Google Asked Me How I’d Fix Chrome Remote Desktop — Here’s How!

Since my posting a few days ago of “Another Google Accessibility Failure: Chrome Remote Desktop” — https://lauren.vortex.com/2017/07/21/google-accessibility-failure-crd — I’ve been contacted by a number of Googlers whom I know, asking me specifically how I’d address the accessibility problems that I noted therein. These queries were all friendly of course — not of the “put up or shut up” variety!

OK, I’ll bite.
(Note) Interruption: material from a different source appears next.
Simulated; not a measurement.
{"formula": "AsI3", "space_group": "R-3", "property": "an insulator's band gap by Slater's half-occupation idea, a semilocal stand-in for GW", "method": {"name": "the DFT-1/2 method, starting from the crystal as relaxed in r²SCAN+rVV10", "program": "VASP 6.6.1; Quantum ESPRESSO 7.5 for the free atoms' tabulated potentials", "run_in": "PBEsol-1/2", "in_general": "Ferreira, Marques and Teles's method (2008) adds to PBEsol the change in an atom's potential on losing half an electron, cut off to give the widest gap. It is self-consistent, without spin–orbit coupling. Against Tran and Blaha's measured gaps (2017), ours average 0.3 eV too wide for 32 semiconductors (at worst 1.0), and too narrow for five wide-gap oxides (0.5), seven wide-gap halides (1.0), and copper(I) oxide and halides (0.9). Quantum ESPRESSO's atomic code gives that change in the potential, and VASP the levels. Our own scripts trim the change, add it to the PAW data, choose the shells and radii, and find the band edges.", "caveats": ["Its base functional and its rule for d shells were kept here partly because the alternatives overshot measured gaps further, and this crystal may have been among those compared."]}, "structure": {"cell": {"a": 7.156, "c": 20.419}, "sites": [["As", "6c", 0, 0, 0.1824], ["I", "18f", 0.0055, 0.3251, 0.7495]], "relaxed_in": "r²SCAN+rVV10", "starting_structure": "a measured one from the Crystallography Open Database"}, "values": {"band_gap_in_PBEsol-1/2_in_eV": 2.8, "excess_of_the_least_direct_gap_over_the_band_gap_in_PBEsol-1/2_in_eV": 0.05}, "notes_on_the_results": {"notes": ["Band gap in PBEsol-1/2, by VASP, on the structure that r²SCAN+rVV10 gave: 2.80 eV, indirect, from a point near k = (0.18, −0.12, 0.84) to a point near k = (0, 0, 0.67). At their nearest, the two edges' k-points lie 0.17 Å⁻¹ apart. The least direct gap is 2.85 eV, at a point near k = (0.03, −0.01, 0.86). Here k is in the reciprocal axes of the conventional cell.", "In plain PBEsol, the valence top's projection on the atoms' orbitals is 88% I p. Half an electron was taken from I 5p.", "The radius was scanned on a coarser k-mesh, where plain PBEsol gives a gap of 2.10 eV. With I 5p's potential cut off at 1.73, 2.02 and 2.37 Å, the gap is 2.68, 2.81 and 2.69 eV, so 2.03 Å was taken, at the peak of a curve through those.", "With the correction, the projection is 84% I p and 13% As s at the valence top, and 58% As p and 30% I p at the conduction bottom.", "Band gap in r²SCAN+rVV10 itself, by our DFT code in the ground state: 2.33 eV, indirect, from a point near k = (0.19, −0.11, 0.67) to a point near k = (0.24, −0.1, 0.24)."]}, "run_times": {"this_calculation": ["VASP, PBEsol-1/2 ground state and band-edge search, with the coarser runs that choose the correction (8 atoms, 50 k-points): 3.9 min on 16 vCPUs (AMD EPYC)."]}}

And Google can have this one for free — but like I’ve said before, this isn’t really rocket science.

Before I begin, I’ll answer another question that a number of readers have posed to me in response to that same post.

Why do I think that Google has so long ignored these sorts of problems with Chrome Remote Desktop (and various other of their products, for that matter)?

Without addressing Chrome Remote Desktop (CRD) or Google products specifically in this context, I’ll offer one possible explanation.

Around the information tech industry, it just isn’t usually considered to be career enhancing to be working on older software fixes and/or improvements, even when that application is fairly important and widely used.

By and large, most software engineers feel that rising on the career ladder is facilitated by working on new and “sexy” projects, not by being assigned to the “maintenance detail” — so to speak.

That’s a difficult corporate cultural problem, but a very important one to solve.

All right, let’s get back to Chrome Remote Desktop.

Here’s how I would fix the most glaring accessibility problem that I’ve noted regarding CRD operations — the damned “share mode ten minute timeout” (which, as I’ve noted in the referenced post above, actually can push users into terrible security practices when they attempt to work around the sorts of problems that the timeout causes — please see that previous post for details about this).

There are various somewhat complex ways to approach this issue — such as permitting the local user (the user who is sharing their screen with a remote user) to specify a desired timeout interval.

But the most straightforward and likely most useful approach for now in most cases would be to permit the local user to simply disable that timeout at the start of individual sessions, for the duration of those sessions.

Currently, when a local user provides a one-time CRD access code to a remote user, and the remote user attempts to connect using that code, the local user is presented with a dialogue box (which varies a bit across operating system platforms) that typically looks like this:

Obviously, only the local user can interact with this dialogue. They click “Share” if they wish to accept the connection.

And this is the obvious location to place a “session timeout disable” flag, as emphasized in my quickie demo mock-up here:

It’s that simple — and that logical. This checkbox (which defaults to timeouts enabled) only applies to the current session. The usual ten minute timeout is automatically restored for the next session.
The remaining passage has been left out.